There are two most annoying things that happen during a writer’s day …
- As the family leave the house during the school/working week, they shout just as they are going out of the door. ‘Don’t work too hard.’
- When the family return home after their working day, the first thing they ask is ‘What have you been doing all day?’
There’s another very annoying question that writers are frequently asked by family members who creep up on them whilst they’re ‘working’ in that hallowed and solitary place we call our Writing Space. Unannounced, without knocking, catching you with chin resting on your hands, staring at the screen and say I thought you were supposed to be writing? I would just like to say that when caught hands off keyboard it means we are searching for words to extract; we are editing; we are reading through our work to see how it can be improved. And, in my case, searching for alternative forms of expression to replace the clichés.
I have been in this enviable position of ‘not working’ for around two years and five months after having been made redundant.

_Task goal_
From the text on annoyances in a writer's day, list the four activities that being "caught hands off keyboard" is said to mean, including the one given for the narrator's own case.

_Data below_

space group's standard setting. Each crystal was relaxed beforehand in r²SCAN+rVV10 in VASP. The learned potential PET-MAD ranked its faces and endings, and with D3 chose the arrangement, and but for magnetic metals and some other magnets set the film's thinning and inner displacements and each slab's far face, which DFT holds as they are. r²SCAN+rVV10 in our DFT code (PAW, 480 eV, dipole correction) relaxed up to 6 Å on each side of the interface, and the same atoms of each slab alone, for up to three pairs of endings. The values are those of the pair with the highest work of separation less the cost of its two cuts, which is the potential's less what the bare slabs gain in DFT. Band edges are those of the unstrained bulk crystals in HSE06, plus any spin–orbit shift from r²SCAN in VASP, lined up by the atoms' potentials in each slab's middle, and followed to the interface along any field there.", "check_against_measurements": {"summary": "The barriers were compared with published measurements on 249 pairs, whatever face was measured and with a pair's two barriers related by its measured gap, and were 0.45 eV off for electrons and 0.53 for holes (root mean square), with the largest misses on wide gaps. Their differences between two substrates under one metal beat predicting none, though for electrons only narrowly without the gaps of over 5 eV, but those between two metals on one substrate didn't: they were 0.44 eV off against 0.38, though 70% of those measured at 0.2 eV or more had the right sign. The works were compared with those of 62 pairs, mostly from liquid drops on ceramics or glass and then raised by 28% (the median by which the solid metals' calculated surface energies exceed their liquids' measured surface tensions), and were 0.76 J/m² too high on average, most of all on nitrides, SiC and diamond, and their differences were worse than predicting none (1.04 against 0.54 J/m²). The dipole is unchecked. Where two metals' barriers were calculated to differ by 0.65 eV or more, the measured difference was typically a third of that, 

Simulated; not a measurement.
{"series": "Selective deposition: Ru(tmm)(CO)₃ [tricarbonyl(trimethylenemethane)ruthenium] on a layer of each inhibitor on bare Cu(111)", "what_changes": "the inhibitor", "about": "These values are gathered from the members' own records, and the series may have further members that aren't given here. A pair of members is compared in the methods that have both. The methods disagree on it if two put it in opposite orders, each by more than any stated margin, and it's otherwise too close to tell if one is within that margin. Signs are counted likewise. A percentage is null where the mean size is within the margin. Agreement between methods doesn't show that they're right.", "quantities": [{"quantity": "the whole precursor's adsorption energy on the full layer, in eV", "methods_and_checks": ["Plane-wave PAW DFT on slabs in the DFT code. Learned potentials proposed the structures, r²SCAN+rVV10 converged them, and any other method is a single point on those. Energies have no zero-point terms. Each member has the fastest of its searched reactions, by transition-state theory at 250 °C and 10 Pa, so the sort can change along the series. A product can fall back until its by-product leaves, or until a further step uses it up, which is assumed to take a second. An H atom that splits off an arriving molecule on a metal is assumed not to return. The layer is one packing in a small periodic cell, on an ideal slab, and a missing molecule repeats in every cell. A real layer has a range of gaps, and boundaries and dirt, and can spread aside to make room. A co-reactant can also change it, as by hydrolysing a silane's remaining ligands. So these numbers don't say whether a real film grows. No barrier in a layer has been checked against a measurement. Forty cases on layers were searched again, from another seed and with twice the effort. In r²SCAN+rVV10, 76 bound states moved by 0.06 eV on average (5% of the binding), and three were lower by 0.2 to 0.9 eV. 126 reactions' tops moved by 0.15 eV (13% of their mean distance from the gas's level): 12 were lower by 0.2 to 1.3 eV, and 14 higher by 0.2 to 1.0. So the fastest rate at 250 °C moved over a hundredfold on 17 of 75 faces. Both searches share their potentials and their rules for sites, and can miss the same path. These are calculated steps on ideal slabs, and no forecast of whether or where a film grows, even where the methods agree. A rule that we built on such steps called 22 of 50 published cases of selective deposition rightly (44%), where always saying “no selectivity” gets 25."], "members": [{"member": "AcOH [acetic acid]", "r²SCAN+rVV10": -0.35, "rev-vdW-DF2": -0.28, "optB88-vdW": -0.45}, {"member": "BuCCH [1-hexyne]", "r²SCAN+rVV10": -0.31, "rev-vdW-DF2": -0.24, "optB88-vdW": -0.38}, {"member": "BuNH₂ [butylamine]", "r²SCAN+rVV10": -0.32, "rev-vdW-DF2": -0.25, "optB88-vdW": -0.4}, {"member": "BuPO₃H₂ [butylphosphonic acid]", "r²SCAN+rVV10": -0.38, "rev-vdW-DF2": -0.31, "optB88-vdW": -0.49}, {"member": "BuSH [butanethiol]", "r²SCAN+rVV10": -0.31, "rev-vdW-DF2": -0.27, "optB88-vdW": -0.44}, {"member": "CF₃COOH [trifluoroacetic acid]", "r²SCAN+rVV10": -0.34, "rev-vdW-DF2": -0.26, "optB88-vdW": -0.44}, {"member": "EtI [iodoethane]", "r²SCAN+rVV10": -0.47, "rev-vdW-DF2": -0.36, "optB88-vdW": -0.53}, {"member": "EtOH [ethanol]", "r²SCAN+rVV10": -0.39, "rev-vdW-DF2": -0.3, "optB88-vdW": -0.49}, {"member": "EtSH [ethanethiol]", "r²SCAN+rVV10": -0.33, "rev-vdW-DF2": -0.26, "optB88-vdW": -0.41}, {"member": "Et₂S [diethyl sulfide]", "r²SCAN+rVV10": -0.4, "rev-vdW-DF2": -0.32, "optB88-vdW": -0.5}, {"member": "HCOOH [formic acid]", "r²SCAN+rVV10": -0.55, "rev-vdW-DF2": -0.44, "optB88-vdW": -0.62}, {"member": "Hacac [acetylacetone (enol)]", "note": "It binds more strongly beyond a barrier to its entry.", "r²SCAN+rVV10": -0.4, "rev-vdW-DF2": -0.31, "optB88-vdW": -0.5}, {"member": "HexSH [hexanethiol]", "r²SCAN+rVV10": -0.32, "rev-vdW-DF2": -0.23, "optB88-vdW": -0.37}, {"member": "Hhfac [hexafluoroacetylacetone (enol)]", "r²SCAN+rVV10": -0.47, "rev-vdW-DF2": -0.31, "optB88-vdW": -0.53}, {"member": "Hthd [2,2,6,6-tetramethyl-3,5-heptanedione (enol)]", "r²SCAN+rVV10": -0.69, "rev-vdW-DF2": -0.1, "optB88-vdW": -0.29}, {"member": "IMe [1,3-dimethylimidazol-2-ylidene]", "r²SCAN+rVV10": -0.48, "rev-vdW-DF2": -0.37, "optB88-vdW": -0.61}, {"member": "MeSH [methanethiol]", "r²SCAN+rVV10": -0.5, "rev-vdW-DF2": -0.47, "optB88-vdW": -0.68}, {"member": "MeSO₃H [methanesulfonic acid]", "r²SCAN+rVV10": -0.5, "rev-vdW-DF2": -0.42, 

0.9676], ["O", 0.837, 0.4963, 0.9654], ["O", 0.586, 0.2071, 0.8844], ["Zr", 0.9237, 0.6873, 0.8612], ["Zr", 0.0134, 0.2446, 0.6964], ["O", 0.883, 0.0198, 0.8446], ["O", 0.8952, 0.6417, 0.6588], ["O", 0.0083, 0.5271, 0.8931], ["O", 0.7919, 0.7221, 0.9005], ["O", 0.889, 0.3779, 0.4524], ["O", 0.1772, 0.3036, 0.6663], ["O", 0.6384, 0.0558, 0.8171], ["O", 0.2808, 0.6522, 0.6966], ["O", 0.1014, 0.224, 0.881], ["O", 0.0206, 0.0282, 0.486], ["P", 0.5796, 0.3733, 0.6514], ["O", 0.3171, 0.6893, 0.8798], ["Zr", 0.112, 0.3824, 0.6072], ["Zr", 0.1221, 0.1578, 0.5286], ["Zr", 0.395, 0.3841, 0.5613], ["O", 0.3933, 0.8801, 0.4455], ["O", 0.2385, 0.1726, 0.8182], ["O", 0.0039, 0.3452, 0.8139], ["O", 0.2562, 0.447, 0.8311], ["Zr", 0.4715, 0.0803, 0.912], ["O", 0.5111, 0.283, 0.5279], ["Zr", 0.9668, 0.3497, 0.8763], ["O", 0.5519, 0.7385, 0.848], ["O", 0.0616, 0.5396, 0.4776], ["O", 0.6002, 0.6361, 0.5619], ["O", 0.4123, 0.6145, 0.7844], ["O", 0.2353, 0.2902, 0.5622]]}, "structure_after_r2scan": {"lattice_angstrom": [[10.88, 0.0, 0.0], [0.0, 10.88, 0.0], [0.0, 0.0, 31.235]], "sites_fractional": [["Si", 0.9818, 0.979, 0.4347], ["Si", 0.2634, 0.2731, 0.4343], ["Si", 0.9798, 0.4768, 0.4317], ["Si", 0.2836, 0.7684, 0.4355], ["Si", 0.4815, 0.9865, 0.4352], ["Si", 0.7771, 0.2693, 0.4393], ["Si", 0.4706, 0.4786, 0.4322], ["Si", 0.7706, 0.7663, 0.4435], ["Si", 0.1237, 0.3743, 0.3896], ["Si", 0.3735, 0.1277, 0.3928], ["Si", 0.1281, 0.8707, 0.3947], ["Si", 0.3747, 0.6243, 0.3888], ["Si", 0.626, 0.3705, 0.3957], ["Si", 0.8741, 0.1245, 0.3934], ["Si", 0.6297, 0.8745, 0.3965], ["Si", 0.8681, 0.6257, 0.3947], ["Si", 0.9994, 0.2463, 0.3479], ["Si", 0.2489, 0.0003, 0.3494], ["Si", 0.9988, 0.7476, 0.3501], ["Si", 0.2472, 0.501, 0.3468], ["Si", 0.5018, 0.2494, 0.3492], ["Si", 0.7487, 0.9991, 0.3495], ["Si", 0.5058, 0.7521, 0.349], ["Si", 0.7459, 0.4993, 0.3499], ["Si", 0.125, 0.125, 0.3048], ["Si", 0.375, 0.375, 0.3048], ["Si", 0.125, 0.625, 0.3048], ["Si", 0.375, 0.875, 0.3048], ["Si", 0.625, 0.125, 0.3048], ["Si", 0.875, 0.375, 0.3048], ["Si", 0.625, 0.625, 0.3048], ["Si", 0.875, 0.875, 0.3048], ["Si", 0.0, 0.0, 0.2612], ["Si", 0.25, 0.25, 0.2612], ["Si", 0.0, 0.5, 0.2612], ["Si", 0.25, 0.75, 0.2612], ["Si", 0.5, 0.0, 0.2612], ["Si", 0.75, 0.25, 0.2612], ["Si", 0.5, 0.5, 0.2612], ["Si", 0.75, 0.75, 0.2612], ["Si", 0.125, 0.375, 0.2177], ["Si", 0.375, 0.125, 0.2177], ["Si", 0.125, 0.875, 0.2177], ["Si", 0.375, 0.625, 0.2177], ["Si", 0.625, 0.375, 0.2177], ["Si", 0.875, 0.125, 0.2177], ["Si", 0.625, 0.875, 0.2177], ["Si", 0.875, 0.625, 0.2177], ["Si", 0.0, 0.25, 0.1742], ["Si", 0.25, 0.0, 0.1742], ["Si", 0.0, 0.75, 0.1742], ["Si", 0.25, 0.5, 0.1742], ["Si", 0.5, 0.25, 0.1742], ["Si", 0.75, 0.0, 0.1742], ["Si", 0.5, 0.75, 0.1742], ["Si", 0.75, 0.5, 0.1742], ["Si", 0.125, 0.125, 0.1306], ["Si", 0.375, 0.375, 0.1306], ["Si", 0.125, 0.625, 0.1306], ["Si", 0.375, 0.875, 0.1306], ["Si", 0.625, 0.125, 0.1306], ["Si", 0.875, 0.375, 0.1306], ["Si", 0.625, 0.625, 0.1306], ["Si", 0.875, 0.875, 0.1306], ["Si", 0.998, 0.0048, 0.0858], ["Si", 0.2465, 0.2487, 0.0894], ["Si", 1.0, 0.4999, 0.0871], ["Si", 0.2519, 0.7486, 0.0853], ["Si", 0.5004, 0.9977, 0.0855], ["Si", 0.7523, 0.2492, 0.0843], ["Si", 0.503, 0.4967, 0.086], ["Si", 0.7442, 0.7584, 0.0877], ["Si", 0.1265, 0.3714, 0.0443], ["Si", 0.3624, 0.1195, 0.0464], ["Si", 0.1243, 0.8778, 0.0432], ["Si", 0.3779, 0.6203, 0.0413], ["Si", 0.6257, 0.3705, 0.0397], ["Si", 0.8794, 0.1306, 0.0374], ["Si", 0.6285, 0.8816, 0.0379], ["Si", 0.8711, 0.6313, 0.0477], ["Si", 0.0292, 0.2379, 0.9938], ["Si", 0.2238, 0.0202, 0.9978], ["Si", 0.9779, 0.7714, 0.0035], ["Si", 0.2766, 0.4657, 0.0012], ["Si", 0.47, 0.2536, 0.0036], ["Si", 0.7808, 0.9836, 0.9926], ["Si", 0.5249, 0.7248, 0.9994], ["Si", 0.7383, 0.5251, 0.0021], ["O", 0.7461, 0.953, 0.5313], ["Zr", 0.1412, 0.6053, 0.5201], ["Zr", 0.4451, 0.6443, 0.5228], ["O", 0.0518, 0.7503, 0.5424], ["Zr", 0.9169, 0.89, 0.5271], ["Zr", 0.7147, 0.0619, 0.8819], ["O", 0.6737, 0.4381, 0.6574], ["O", 0.5985, 0.2155, 0.6646], ["O", 0.2288, 0.0003, 0.5398], ["P", 0.1807, 0.1281, 0.865], ["O", 0.3109, 0.5157, 0.5371], ["O", 0.5122, 0.1762, 0.7464], ["O", 0.8796, 0.8713, 0.9849], ["O", 0.5281, 0.0455, 0.4797], ["O", 0.4801, 0.7636, 0.9511], ["O", 0.5387, 0.5046, 0.8912], ["O", 0.6479, 0.7356, 0.7023], ["O", 0.9288, 0.3049, 0.6384], ["O", 0.5726, 0.9429, 0.8916], ["Zr", 0.209, 0.8335, 0.8997], ["Zr", 0.1601, 0.3285, 0.7837], ["O", 0.7866, 0.2423, 0.8809], ["Zr", 0.6744, 0.1104, 0.7626], ["Zr", 0.369, 0.9235, 0.5659], ["O", 0.1263, 0.1268, 0.9814], ["O", 0.4819, 0.0733, 0.5735], ["O", 0.9327, 0.0778, 0.6615], ["O", 0.1322, 0.0007, 0.8745], ["O", 0.3728, 0.9559, 0.6337], ["O", 0.5152, 0.5601, 0.4729], ["Zr", 0.563, 0.0382, 0.6302], ["O", 0.4789, 0.3947, 0.8204], ["O", 0.8604, 0.7793, 0.8074], ["O", 0.7838, 0.4548, 0.8407], ["Zr", 0.4853, 0.8891, 0.8268], ["O", 0.4896, 0.8264, 0.5287], ["Zr", 0.2809, 0.7316, 0.7509], ["O", 0.8708, 0.5376, 0.7395], ["O", 0.7065, 0.1302, 0.5913], ["O", 0.6498, 0.4629, 0.7448], ["Zr", 0.8857, 0.1434, 0.6031], ["O", 0.7521, 0.0346, 0.9444], ["O", 0.4637, 0.3934, 0.686], ["O", 0.3128, 0.3601, 0.7465], ["P", 0.5553, 0.8352, 0.7165], ["O", 0.6735, 0.2709, 0.7994], ["O", 0.315, 0.8918, 0.7896], ["Zr", 0.9872, 0.6714, 0.6073], ["O", 0.4956, 0.1541, 0.9655], ["O", 0.3147, 0.7552, 0.591], ["O", 0.1937, 0.221, 0.4765], ["O", 0.8883, 0.8662, 0.4531], ["O", 0.6154, 0.879, 0.6103], ["O", 0.0911, 0.4263, 0.7313], ["O", 0.0199, 0.9388, 0.7902], ["Zr", 0.62, 0.3513, 0.8609], ["Zr", 0.6685, 0.7871, 0.557], ["O", 0.9951, 0.249, 0.5627], ["Zr", 0.1736, 0.0002, 0.763], ["O", 0.2844, 0.4241, 0.6201], ["O", 0.5173, 0.3553, 0.6081], ["O", 0.6326, 0.6225, 0.9818], ["P", 0.883, 0.9182, 0.8007], ["Zr", 0.588, 0.6807, 0.9065], ["O", 0.1998, 0.5055, 0.9591], ["O", 0.2955, 0.1633, 0.8907], ["O", 0.8081, 0.9688, 0.7633], ["Zr", 0.7323, 0.5737, 0.6966], ["O", 0.1113, 0.1646, 0.7422], ["O", 0.552, 0.84, 0.7651], ["O", 0.206, 0.8941, 0.7134], ["Zr", 0.6155, 0.1364, 0.5258], ["O", 0.9807, 0.0165, 0.5669], ["Zr", 0.3642, 0.5445, 0.845], ["O", 0.3787, 0.3634, 0.9858],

_The answer_
- Searching for words to extract
- Editing
- Reading through the work to see how it can be improved
- Searching for alternative forms of expression to replace the clichés (the narrator's own case)